Figure 1 illustrates cloud types distinguished by cloud base height and morphology, as initially classified by surface observers. Cloud morphology, stratiform or cumuliform, indicates formation in stable or turbulent air. The International Satellite Cloud Climatology Project (ISCCP; Rossow and Schiffer 1991, 1999) adapted this cloud type classification by using cloud top pressure (CP) and optical depth (COD).
ISCCP cloud products were designed to characterize essential cloud properties and their variations on all key time scales to elucidate cloud dynamical processes and cloud radiative effects. Their success has been shown in many published analyses, also in combination with other observations. While ISCCP, the cloud data record of the GEWEX project, emphases diurnal sampling by using multi-spectral imager data from a combination of geostationary and Sun-synchroneous orbiting (SSO) weather satellites, more recent global cloud data records have been developed from various instruments onboard SSO satellites.

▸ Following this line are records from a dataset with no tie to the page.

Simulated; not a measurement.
{"formula": "Nb13Au3", "space_group": "Amm2", "property": "Bader charges", "method": {"name": "r²SCAN, with Bader's analysis of the density", "program": "our DFT code", "known_error": "In our tests on over 100 crystals, our DFT code's and VASP's mean charges of an element differed by 0.01 e in the median, and by about 0.3 e at most, in perchlorates, where our DFT code's match a calculation with all the electrons."}, "notes": ["Sites are numbered by element in the order of the structure's list, and are given only where an element's atoms differ by 0.05 e or more.", "A Bader charge is not an oxidation state: in a salt it's usually smaller, and in an alloy it also counts how the atoms share the space.", "Our own script averages the atoms' charges, and gives any maximum of the density on a bond between two like atoms of a non-metal or metalloid to those atoms.", "Electrons between the atoms, as in an electride, count as an atom's unless the density has a maximum there.", "The values leave out spin–orbit coupling."], "structure": {"cell": {"a": 6.708, "b": 9.273, "c": 9.191}, "sites": [["Nb", "2a", 0, 0, 0], ["Nb", "2a", 0, 0, 0.4986], ["Nb", "2b", 0.5, 0, 0.015], ["Nb", "4c", 0.2486, 0, 0.2523], ["Nb", "4d", 0, 0.2393, 0.2499], ["Nb", "4e", 0.5, 0.2482, 0.7493], ["Nb", "8f", 0.2466, 0.2474, 0.0047], ["Au", "2b", 0.5, 0, 0.4964], ["Au", "4c", 0.2442, 0, 0.7563]], "relaxed_in": "r²SCAN", "starting_structure": "a calculated one from the Alexandria database"}, "values": {"mean_charges_e": {"Nb": 0.31, "Au": -1.32}, "charges_of_unlike_sites_e": {"Nb1": 0.31, "Nb2": 0.36, "Nb3": 0.31, "Nb4": 0.16, "Nb5": 0.32, "Nb6": 0.42, "Nb7": 0.3}, "mean_basin_volumes_Å3": {"Nb": 16.9, "Au": 22.2}}, "ground_state": {"method": "r²SCAN", "program": "our DFT code", "energy_above_hull_meV_per_atom": 37, "magnetic_order": "none"}, "notes_on_the_results": {"notes": ["The remaining notes are on the crystal's structure and ground state.", "The crystal lies 37 meV per atom above another structure of this formula, one built by analogy with a form of Nb₁₂IrAu₃, in space group Pmmm."]}, "run_times": {"this_property": ["Our DFT code, r²SCAN single point with Bader charges (16 atoms, 320 k-points): 34 s on 16 vCPUs (AMD EPYC)."]}}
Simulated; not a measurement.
{"formula": "La3Ga11", "space_group": "Immm", "property": "electric field gradients and quadrupole couplings", "method": {"name": "r²SCAN", "program": "dft", "known_error": "In our tests on 74 crystals, 83 quadrupole couplings of various elements lay typically 10% from the measured ones, and within 25% four times in five, though small ones can be far off."}, "notes": ["The gradients are for atoms at rest. Vzz is the tensor's principal value of largest size. A coupling is the size of eQVzz/h, for the isotope's tabulated quadrupole moment Q (Stone, IAEA, INDC(NDS)-0833, 2021). A site's number counts its element's sites in the structure's order."], "caution": "Some of these results are doubtful; see the notes after them.", "structure": {"cell": {"a": 4.401, "b": 9.99, "c": 13.104}, "sites": [["La", "2a", 0, 0, 0], ["La", "4i", 0, 0, 0.3239], ["Ga", "2d", 0.5, 0, 0.5], ["Ga", "4h", 0, 0.2215, 0.5], ["Ga", "8l", 0, 0.2675, 0.1471], ["Ga", "8l", 0, 0.3713, 0.3349]], "relaxed_in": "r²SCAN", "starting_structure": "a calculated one from the Alexandria database"}, "values": {"sites": {"La1": {"Vzz_1e21_V_per_m2": -1.67, "asymmetry": 0.82, "isotope": "139La", "quadrupole_coupling_size_MHz": 8.3, "highest_NQR_line_MHz": 1.65}, "La2": {"Vzz_1e21_V_per_m2": 4.19, "asymmetry": 0.19, "isotope": "139La", "quadrupole_coupling_size_MHz": 20.9, "highest_NQR_line_MHz": 4.46}, "Ga1": {"Vzz_1e21_V_per_m2": 6.78, "asymmetry": 0.52, "Vzz_axis": "along b", "isotope": "69Ga", "quadrupole_coupling_size_MHz": 28.1, "highest_NQR_line_MHz": 14.6}, "Ga2": {"Vzz_1e21_V_per_m2": -5.83, "asymmetry": 0.59, "Vzz_axis": "along b", "isotope": "69Ga", "quadrupole_coupling_size_MHz": 24.1, "highest_NQR_line_MHz": 12.7}, "Ga3": {"Vzz_1e21_V_per_m2": -5.18, "asymmetry": 0.7, "Vzz_axis": "at 59° to its shortest bond (to Ga)", "isotope": "69Ga", "quadrupole_coupling_size_MHz": 21.4, "highest_NQR_line_MHz": 11.5}, "Ga4": {"Vzz_1e21_V_per_m2": 2.14, "asymmetry": 0.57, "Vzz_axis": "at 16° to its shortest bond (to Ga)", "isotope": "69Ga", "quadrupole_coupling_size_MHz": 8.84, "highest_NQR_line_MHz": 4.66}}}, "ground_state": {"method": "r²SCAN", "program": "dft", "energy_above_hull_meV_per_atom": 32, "magnetic_order": "none"}, "notes_on_the_results": {"notes": ["By Löwdin's projections, Ga1's p orbital along the axis of Vzz holds 0.50 electrons, and the two across it 0.65 each on average; Ga2's p orbital along the axis of Vzz holds 0.75 electrons, and the two across it 0.62 each on average; Ga3's p orbital along the axis of Vzz holds 0.75 electrons, and the two across it 0.63 each on average. These counts move charge from anions to cations, so they compare only between sites with like neighbours, and to about 0.03 electron. In our tests an imbalance of under 0.2 electron followed the gradient poorly.", "At La1 and La2, a coarser mesh of k-points may change the gradient by up to a quarter, or by 0.04 × 10²¹ V/m² where it is small.", "Where the asymmetry is near 1, Vzz's sign and axis say little."]}, "run_times": {"this_property": ["r²SCAN single point with electric field gradients, 2 runs (14 atoms): 14 s (324 k-points) and 23 s (675 k-points) on 16 vCPUs (AMD EPYC).", "r²SCAN single point (14 atoms, 324 k-points): 18 s on 16 vCPUs (AMD EPYC).", "Together these used 15 vCPU-minutes."]}}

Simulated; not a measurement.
{"formula": "ZnSnO3", "space_group": "R-3", "property": "band gap under pressure", "method": {"name": "r²SCAN, from cells of slightly less and more volume with the shape and atoms relaxed, at 0 K", "program": "dft", "known_error": "In our tests of r²SCAN on nine mostly stiff crystals without moments, the gap's dE/d ln V was on average 1.0 eV from the measured one and its dE/dP 7 meV per GPa, though a soft crystal's error per GPa can be many times that."}, "notes": ["The slopes leave out spin–orbit coupling, which can change them.", "The remaining notes are on the crystal's structure and ground state.", "A real form can lie above another if it is made at high pressure or temperature. DFT can also misrank two forms, as r²SCAN puts rutile above anatase, and hcp Co above bcc.", "The gap of an oxide of Zn, Cd, In or tetravalent Sn in r²SCAN is often half the real one."], "caution": "The crystal's structure or ground state is in some doubt; see the notes after the results.", "structure": {"cell": {"a": 5.299, "c": 14.06}, "sites": [["Zn", "6c", 0, 0, 0.1352], ["Sn", "6c", 0, 0, 0.3503], ["O", "18f", 0.0074, 0.3061, 0.2519]], "relaxed_in": "r²SCAN", "starting_structure": "a calculated one from the Materials Project"}, "values": {"gap_slope_with_pressure_meV_per_GPa": 27.7, "gap_slope_with_log_volume_eV": -4.6, "least_direct_gap_slope_with_log_volume_eV": -4.38, "hydrostatic_bulk_modulus_GPa": 166}, "ground_state": {"method": "r²SCAN", "program": "dft", "energy_above_hull_meV_per_atom": 55, "band_gap_eV": 2.2, "band_gap_with_spin_orbit_eV": 2.21, "magnetic_order": "none"}, "notes_on_the_results": {"notes": ["With 2% less and more volume (steps of 0.02 in ln V), and the shape and atoms relaxed, the pressure changes by +3.49 and −3.15 GPa, which is a bulk modulus of 166 GPa. Each 1% of volume changes a by 0.25% and c by 0.51%.", "The r²SCAN gap changes by +92 meV when squeezed and by −92 meV when stretched, so dE/d ln V is −4.60 eV and dE/dP is 27.7 meV per GPa.", "The least direct gap changes by +88 meV when squeezed and by −88 meV when stretched, so its dE/d ln V is −4.38 eV and its dE/dP is 26.4 meV per GPa.", "The remaining notes are on the crystal's structure and ground state.", "Another structure of this formula, one from the Materials Project in space group R3c, lies 23 meV per atom below the crystal."]}, "run_times": {"this_property": ["r²SCAN relaxation in a fixed cell, 5 runs (10 atoms, 7×7×7 k-mesh): from 11 s (2 steps) to 36 s (8 steps) on 16 vCPUs, summing to 2.1 min.", "r²SCAN single point with band energies, 3 runs (10 atoms, 98 k-points, bands at 52 k-points): 8 s each on 4 vCPUs (Intel Xeon), summing to 24 s.", "Together these used 36 vCPU-minutes."]}}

The GEWEX cloud assessment (2005-2012, Stubenrauch et al. 2012, 2013) completed the first coordinated intercomparison of publicly available, global cloud products. Cloud properties retrieved from measurements of multi-spectral imagers (ISCCP, PATMOS-x, MODIS-ST, MODIS-CE), IR sounders (HIRS-NOAA, TOVS Path-B, AIRS-LMD), multi-angle multi-spectral imagers (ATSR-GRAPE, MISR, POLDER) and active lidar (CALIPSO-ST, CALIPSO-GOCCP) have been included in the GEWEX Cloud Assessment Database, which provides monthly statistics on 1° latitude x 1° longitude grid in netCDF files arranged by cloud property, year, and observation time of day.
Key Strengths
Cloud properties derived from space observations provide long-term global data of cloud properties including cloud amount, height, temperature, and radiative and bulk microphysical properties
Synergy of different variables and data sets provide invaluable potential for improving our understanding of cloud processes
Long, gridded data enable characterizations of geographical patterns, seasonal and interannual variability
Key Limitations
Monitoring long-term climate variability is difficult with these data sets. Since there are systematic variations of cloud properties with location on the globe, time of day and season, variations in sampling can introduce changes that are not driven by climate.

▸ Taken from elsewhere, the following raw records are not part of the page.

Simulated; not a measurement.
{"formula": "Ba7SrTi8O24", "space_group": "I4mm", "property": "pair of antisites", "of": {"defect": "Ba and Sr on each other's sites", "charge": 0}, "method": {"name": "r²SCAN supercell, relaxed in a fixed cell", "program": "dft", "known_error": "It wasn't checked against measurement; in seven tests a larger cell changed it by up to 0.34 eV, and may change it by more where the two atoms aren't neighbours or leave their sites."}, "notes": ["Two nearby atoms of unlike elements, from among Ba, Sr and Ti, were exchanged in a supercell of 80 atoms that repeats every 9.9 Å, and all atoms were relaxed in the fixed cell.", "Only the neutral defect was calculated, though in a crystal with a gap a charged one may cost less.", "An element's sites are numbered in the order in which the structure lists them.", "The remaining notes are on the crystal's structure and ground state.", "The gap in r²SCAN is typically 20 to 30% too narrow, by our tests."], "values": {"energy_to_exchange_two_nearby_atoms_eV": -0.01}, "structure": {"cell": {"a": 7.928, "c": 16.353}, "sites": [["Ba", "2a", 0, 0, 0], ["Ba", "2a", 0, 0, 0.2486], ["Ba", "2a", 0, 0, 0.4981], ["Ba", "4b", 0, 0.5, 0.2488], ["Ba", "4b", 0, 0.5, 0.499], ["Sr", "2a", 0, 0, 0.7528], ["Ti", "8c", 0.2482, 0.2482, 0.6292], ["Ti", "8c", 0.2489, 0.2489, 0.8774], ["O", "8c", 0.2455, 0.2455, 0.7406], ["O", "8c", 0.2494, 0.2494, 0.9894], ["O", "8d", 0.2466, 0, 0.8671], ["O", "8d", 0.2481, 0, 0.6189], ["O", "8d", 0.251, 0, 0.1201], ["O", "8d", 0.2511, 0, 0.3679]], "relaxed_in": "r²SCAN", "starting_structure": "an ordered model of a disordered alloy, made by putting other elements into a structure from the Materials Project or the Crystallography Open Database and relaxing it with the learned potential PET-OMat"}, "ground_state": {"method": "r²SCAN", "program": "dft", "energy_above_hull_meV_per_atom": 4, "magnetic_order": "none"}, "notes_on_the_results": {"notes": ["The cheapest pair is Ba4–Sr (3.96 Å), whose exchange takes −0.01 eV. Since that is below zero, the crystal is lower with some atoms exchanged than in this order.", "The mean distance to the atoms that were nearest to each site goes from 2.83 to 2.80 Å with Sr on Ba4's site (12 O, which end at 2.69 to 2.95 Å) and from 2.80 to 2.83 Å with Ba on Sr's site (12 O).", "The crystal's gap in r²SCAN is 2.24 eV, and the swap leaves no level deep in it, and no free electrons or holes.", "A learned potential (PET-OMat) gave DFT its first guesses, and found no other low minimum by pushing the atoms around this pair, leaving aside any in which it goes back. Also relaxed: Ba1–Sr (4.04 Å), 0.03 eV higher; Ba3–Sr (4.17 Å), 0.03 eV higher; Ba5–Sr (5.65 Å), 0.03 eV higher; another Ba5–Sr (5.65 Å), 0.03 eV higher; Ba2–Sr (5.61 Å), 0.04 eV higher. Further pairs were relaxed only with that potential, which puts Sr–Ti2 (3.46 Å), Sr–Ti1 (3.44 Å), Ba2–Ti1 (3.43 Å) and 9 more higher, though it can misrank them."]}, "run_times": {"this_property": ["The learned potential PET-OMat, relaxations of a supercell with an antisite pair (80 atoms, 18 defect positions): 99 s on 16 vCPUs (AMD EPYC).", "r²SCAN relaxation in a fixed cell, 6 runs (80 atoms, 8 k-points): from 26 s (4 steps) to 42 s (5 steps) on 16 vCPUs (AMD EPYC), summing to 3.5 min.", "r²SCAN single point, 15 runs (80 atoms): from 29 s (16 k-points) to 74 s (8 k-points, spin-polarised) on 16 vCPUs (AMD EPYC), summing to 11 min.", "r²SCAN single point, 2 runs (40 atoms): 27 s (16 k-points) and 33 s (32 k-points) on 4 vCPUs (AMD EPYC).", "Together these used 4.3 vCPU-hours.", "Its runs, timed or not, include those on the perfect crystal."]}}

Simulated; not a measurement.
{"material": "amorphous Fe₈₀P₁₁Co₉", "nominal_atomic_percent": {"Co": 9.0, "Fe": 80.0, "P": 11.0}, "how_its_cells_were_made": "The learned potential PET-OMat-S 1.0 cooled 4 melts of about 100 atoms (starting temperature 1600 to 1700 K) at 18 K/ps, with its pressure corrected to DFT's, to 45% of their starting temperature, and then to 300 K in a few ps. VASP, in r²SCAN at one k-point, with collinear spin from a ferromagnetic start, then relaxed each glass's atoms and volume at 0 K. So fast a quench leaves more disorder than a real glass has, and the composition may really crystallise or unmix.", "cell": "Number 2 of 4. One cell's values scatter about the glass's.", "atoms_in_the_cell": {"Co": 9, "Fe": 80, "P": 11}, "structure": {"method": "A learned potential's quench, relaxed in r²SCAN by VASP.", "cubic_cell_side_angstrom": 10.613, "positions_angstrom": {"Co": [[4.49, 9.51, 4.63], [8.3, 2.68, 1.48], [1.62, 6.83, 4.6], [0.17, 7.94, 9.04], [6.96, 8.22, 9.02], [5.46, 6.95, 1.95], [6.28, 2.99, 2.92], [2.32, 9.13, 3.89], [6.84, 10.07, 4.91]], "Fe": [[1.8, 4.25, 0.7], [1.06, 0.45, 5.13], [0.16, 8.82, 4.99], [10.47, 2.07, 3.61], [3.78, 7.06, 3.69], [5.02, 6.91, 8.54], [3.29, 4.87, 4.76], [7.46, 1.9, 5.13], [1.58, 5.21, 6.59], [0.88, 7.53, 6.93], [1.76, 9.64, 8.78], [5.8, 0.78, 6.58], [9.06, 7.41, 7.29], [10.22, 5.95, 0.78], [5.11, 9.06, 6.91], [2.43, 9.34, 6.39], [8.07, 7.5, 1.31], [6.52, 9.23, 2.67], [2.37, 2.11, 9.59], [7.92, 0.83, 2.92], [7.95, 1.73, 9.89], [9.53, 6.07, 3.18], [8.96, 3.31, 8.21], [9.79, 4.86, 6.62], [1.58, 7.1, 0.2], [3.69, 7.21, 6.1], [1.96, 2.77, 5.39], [5.35, 3.05, 5.53], [6.53, 2.82, 7.89], [7.87, 6.1, 5.41], [1.73, 5.85, 2.5], [7.59, 5.48, 8.17], [9.17, 0.15, 5.05], [2.56, 0.93, 3.31], [6.05, 0.88, 1.1], [9.65, 0.77, 0.92], [1.71, 1.13, 7.28], [5.69, 5.25, 6.44], [8.51, 3.77, 4.0], [3.74, 2.9, 7.44], [10.61, 5.5, 8.91], [10.25, 3.93, 2.06], [6.27, 10.55, 9.03], [10.11, 2.2, 6.18], [10.34, 1.23, 8.76], [0.89, 3.32, 7.92], [3.57, 0.87, 5.61], [3.85, 0.44, 8.05], [2.61, 7.18, 8.48], [5.07, 1.95, 9.59], [7.67, 9.9, 0.38], [6.14, 3.49, 0.54], [1.3, 1.82, 1.4], [3.9, 6.09, 0.11], [8.97, 9.73, 9.04], [5.49, 8.69, 0.29], [6.0, 7.73, 4.84], [3.9, 2.06, 1.51], [8.39, 4.46, 10.3], [2.42, 4.8, 9.12], [0.31, 7.92, 2.53], [8.59, 8.38, 4.16], [7.52, 4.97, 1.95], [0.13, 10.37, 3.02], [5.32, 4.57, 8.98], [10.45, 3.14, 10.29], [1.87, 9.65, 1.45], [8.77, 7.07, 9.76], [5.73, 5.15, 3.96], [1.98, 3.43, 2.99], [10.43, 10.0, 7.09], [5.39, 0.93, 3.69], [4.19, 4.68, 2.15], [7.74, 9.38, 6.89], [0.43, 4.49, 4.47], [6.48, 6.13, 10.52], [10.3, 8.93, 0.43], [3.67, 0.11, 10.6], [4.23, 9.85, 2.21], [8.25, 0.98, 7.44]], "P": [[4.02, 2.83, 3.75], [10.11, 6.64, 5.29], [4.06, 8.98, 9.03], [3.71, 5.27, 7.35], [3.89, 3.71, 10.53], [8.91, 9.46, 2.2], [1.04, 0.33, 10.42], [7.66, 3.95, 6.21], [7.25, 6.76, 3.29], [3.24, 7.76, 1.64], [6.68, 7.29, 6.96]]}}, "density": {"method": "The volume that VASP's r²SCAN gave after the learned potential's quench.", "known_error": "Against 31 measured amorphous metals it was 3% high on average, and its root-mean-square error in a change was 9%.", "g_per_cm3": 7.42}}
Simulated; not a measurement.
{"formula": "La2NiZrS5", "space_group": "Cmc2_1", "property": "band gap", "method": {"name": "HSE06, without phonons or spin–orbit coupling, but for the values that name the coupling", "program": "dft", "known_error": "In our tests on eight compounds of Cr, Fe, Co or Ni without moments, HSE06's gap was always wider than the measured one, by 0.5 to 2.3 eV, about as much as it lay above plain r²SCAN's."}, "notes": ["The change that spin–orbit coupling makes to the gap is from HSE06 made self-consistent with it."], "caution": "The crystal's structure or ground state is in some doubt; see the notes after the results.", "structure": {"cell": {"a": 3.848, "b": 16.507, "c": 11.798}, "sites": [["La", "4a", 0, 0.118, 0], ["La", "4a", 0, 0.1193, 0.3596], ["Ni", "4a", 0, 0.4324, 0.0939], ["Zr", "4a", 0, 0.1774, 0.6802], ["S", "4a", 0, 0.0287, 0.6864], ["S", "4a", 0, 0.3034, 0.3361], ["S", "4a", 0, 0.3064, 0.0305], ["S", "4a", 0, 0.3415, 0.6802], ["S", "4a", 0, 0.5001, 0.9298]], "relaxed_in": "r²SCAN", "starting_structure": "a calculated one from the Alexandria database"}, "values": {"band_gap_eV": 0.47, "gap_type": "direct", "valence_top_at": "Γ", "conduction_bottom_at": "Γ", "least_direct_gap_eV": 0.47, "band_gap_with_spin_orbit_eV": 0.48, "least_direct_gap_with_spin_orbit_eV": 0.48}, "ground_state": {"method": "r²SCAN", "program": "dft", "energy_above_hull_meV_per_atom": 38, "band_gap_eV": 0.0, "magnetic_order": "none"}, "notes_on_the_results": {"notes": ["The remaining notes are on the crystal's structure and ground state.", "The ground state's bands, in r²SCAN, touch or overlap only slightly, and that functional can close a real gap."]}, "run_times": {"this_property": ["HSE06 single point with band energies, 4 runs (18 atoms): from 32 s (81 k-points, bands at 8 k-points) to 56 s (60 k-points, bands at 7 k-points) on 32 vCPUs (AMD EPYC), summing to 3.0 min.", "HSE06 single point with band energies, 2 runs (18 atoms, 10 k-points): 27 s (bands at 4 k-points) and 30 s (bands at 7 k-points) on 16 vCPUs (AMD EPYC).", "HSE06 single point, 2 runs (18 atoms): 37 s (81 k-points) and 37 s (60 k-points) on 32 vCPUs (AMD EPYC).", "HSE06 single point (18 atoms, 10 k-points): 16 s on 16 vCPUs (AMD EPYC).", "r²SCAN+SOC single point with band energies (18 atoms, 80 k-points, with a search for the band edges over many further k-points): 94 s on 16 vCPUs (AMD EPYC).", "HSE06+SOC single point with band energies, 2 runs (18 atoms, 60 k-points): 9.1 min (bands at 2 k-points) and 10 min (bands at 5 k-points) on 16 vCPUs (AMD EPYC).", "Together these used 8.2 vCPU-hours."]}}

Observed cloud data cannot necessarily be compared "apples to apples" with cloud properties estimated by climate models; use of cloud simulator packages like COSP is encouraged.
The conversion among cloud pressure, temperature and height requires atmospheric temperature profiles from ancillary data, leading to additional uncertainties.

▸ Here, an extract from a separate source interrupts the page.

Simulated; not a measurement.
{"formula": "Sc2HfCo2", "space_group": "Cmmm", "property": "plasma frequency and Fermi velocity", "method": {"name": "r²SCAN", "program": "The DFT code and BoltzTraP2 26.3.1", "known_error": "In our tests on 28 metals, its plasma frequencies missed the measured ones by 13% in the median and were mostly too high, most of all in the magnets Fe and FeSn, at 1.7 and 2.6 times the measured."}, "notes": ["BoltzTraP2 interpolated the bands from 543 irreducible k-points. The sums over the Fermi surface are at 300 K, without spin–orbit coupling. The plasma frequency is Drude's, unscreened. All electrons are taken to have one mean free path λ, which isn't calculated. Correlations that make electrons heavier are left out.", "These are the figures of the magnetic order that is given, and can change much with that order.", "The remaining notes are on the crystal's structure and ground state.", "r²SCAN puts the magnetic metals Cr, Fe and Co too low in energy beside many of their compounds, so one that has been made can seem unstable, most of all where that element is among its competing phases.", "r²SCAN can give a metal moments that are too large, or that the real one lacks, and can choose the wrong order."], "structure": {"cell": {"a": 3.148, "b": 18.782, "c": 3.102}, "sites": [["Sc", "4i", 0, 0.1677, 0], ["Hf", "2a", 0, 0, 0], ["Co", "4j", 0, 0.4169, 0.5]], "relaxed_in": "r²SCAN", "starting_structure": "a calculated one from the Alexandria database"}, "values": {"plasma_frequency_eV": 2.64, "rms_fermi_velocity_1e5_m_per_s": 3.09, "resistivity_times_mean_free_path_1e-16_ohm_m2": 25.3, "lowest_plasma_frequency_eV": 1.28, "highest_plasma_frequency_eV": 3.39, "resistivity_times_mean_free_path_along_best_axis_1e-16_ohm_m2": 16.3, "resistivity_times_mean_free_path_along_worst_axis_1e-16_ohm_m2": 83.2}, "ground_state": {"method": "r²SCAN", "program": "dft", "energy_above_hull_meV_per_atom": 68, "magnetic_order": "antiferromagnetic"}, "notes_on_the_results": {"notes": ["The plasma frequency is 3.39 eV along a, 2.79 along c and 1.28 along b, with a root mean square of 2.64. On their own k-mesh, these sums have 0.51 states per eV and atom at the Fermi level.", "The resistivity times λ is 16.3 × 10⁻¹⁶ Ω m² along a, 22.3 along c and 83.2 along b, with a harmonic mean of 25.3."]}, "run_times": {"this_property": ["r²SCAN single point with band energies, 5 runs (10 atoms, 480 k-points, spin-polarised): from 34 s (bands at 94 k-points) to 64 s (bands at 543 k-points) on 16 vCPUs, summing to 4.0 min.", "BoltzTraP2, band interpolation and Boltzmann transport, 3 runs (10 atoms, 12 bands): from 4 s (94 irreducible k-points) to 5 s (543 irreducible k-points) on 4 vCPUs (AMD EPYC), summing to 13 s.", "Together these used 64 vCPU-minutes."]}}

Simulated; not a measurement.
{"formula": "Hf2AgIn", "space_group": "P4/mmm", "property": "electric field gradients and quadrupole couplings", "method": {"name": "r²SCAN", "program": "dft", "known_error": "In our tests on 74 crystals, 83 quadrupole couplings of various elements lay typically 10% from the measured ones, and within 25% four times in five, though small ones can be far off."}, "notes": ["The gradients are for atoms at rest. Vzz is the tensor's principal value of largest size. A coupling is the size of eQVzz/h, for the isotope's tabulated quadrupole moment Q (Stone, IAEA, INDC(NDS)-0833, 2021).", "Spin–orbit coupling is left out, which can move the gradients at and beside Hf and In. In our tests it moved some heavy elements' by next to nothing, and Bi's in Bi₂Se₃ by over half."], "caution": "Some of these results are doubtful; see the notes after them.", "values": {"sites": {"Hf": {"Vzz_1e21_V_per_m2": 11.9, "asymmetry": 0.0, "isotope": "177Hf", "quadrupole_coupling_size_MHz": 971, "highest_NQR_line_MHz": 208}, "Ag": {"Vzz_1e21_V_per_m2": -5.53, "asymmetry": 0.0}, "In": {"Vzz_1e21_V_per_m2": -12.6, "asymmetry": 0.0, "Vzz_axis": "along c", "isotope": "115In", "quadrupole_coupling_size_MHz": 235, "highest_NQR_line_MHz": 39.1}}}, "structure": {"cell": {"a": 3.097, "c": 8.453}, "sites": [["Hf", "2g", 0, 0, 0.2396], ["Ag", "1c", 0.5, 0.5, 0], ["In", "1d", 0.5, 0.5, 0.5]], "relaxed_in": "r²SCAN", "starting_structure": "a calculated one from the Alexandria database"}, "ground_state": {"method": "r²SCAN", "program": "dft", "energy_above_hull_meV_per_atom": 94, "magnetic_order": "none"}, "notes_on_the_results": {"notes": ["By Löwdin's projections, In's p orbital along the axis of Vzz holds 0.98 electrons, and the two across it 0.74 each on average. These counts move charge from anions to cations, so they compare only between sites with like neighbours, and to about 0.03 electron. In our tests such counts followed large changes of a gradient, but not always those of about 10%.", "At Hf and Ag, a coarser mesh of k-points may change the gradient by up to a quarter, or by 0.04 × 10²¹ V/m² where it is small."]}, "run_times": {"this_property": ["r²SCAN single point with electric field gradients (4 atoms, 12,168 k-points): 18 s on 16 vCPUs (AMD EPYC).", "r²SCAN single point with electric field gradients (4 atoms, 4,732 k-points): 21 s on 4 vCPUs (AMD EPYC).", "r²SCAN single point (4 atoms, 2,560 k-points): 14 s on 4 vCPUs (AMD EPYC).", "Together these used 7.1 vCPU-minutes."]}}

Stubenrauch C. J., W. B. Rossow, S. Kinne, S. Ackerman, G. Cesana, H. Chepfer, L. Di Girolamo, B. Getzewich, A. Guignard, A. Heidinger, B. C. Maddux, W. P. Menzel, P. Minnis, C. Pearl, S. Platnick, C. Poulsen, J. Riedi, S. Sun-Mack, A. Walther, D. Winker, S. Zeng, and G. Zhao, Assessment of Global Cloud Datasets from Satellites: Project and Database initiated by the GEWEX Radiation Panel. Bull. Amer. Meteor. Soc., 94, 1034-1049, doi: https://doi.org/10.1175/BAMS-D-12-00117.1 (2013)
In addition, the individual data sets should be referenced and the Climserv Data Center of IPSL/CNRS should be acknowledged.
http://climserv.ipsl.polytechnique.fr/gewexca/index-2.html
- The GEWEX Cloud Assessment Database, created by the participating teams (see Technical Notes), contains monthly means, variability and distributions of many cloud properties, also stratified by height and thermodynamic phase
- Link to description and download of individual datasets that were used in the database (see also Technical Notes)
Expert User Guidance
The following was submitted by Dr. Claudia Stebenrauch, CNRS, LMB, France, in June 2018:
General Strengths and Weaknesses
KEY STRENGTHS
Cloud properties derived from space observations are extremely valuable for climate studies and model evaluation:
- long-term global data of cloud properties (amount, height, temperature, radiative and bulk microphysical properties, across a wide range of spatial and temporal scales
- geographical patterns, seasonal and interannual variability
- Active lidar, IR sounding and IR spectral differences are powerful for thin cirrus identification (with decreasing sensitivity from the former to the latter).
- Visible information (during daytime) is more important for the detection of low-level clouds.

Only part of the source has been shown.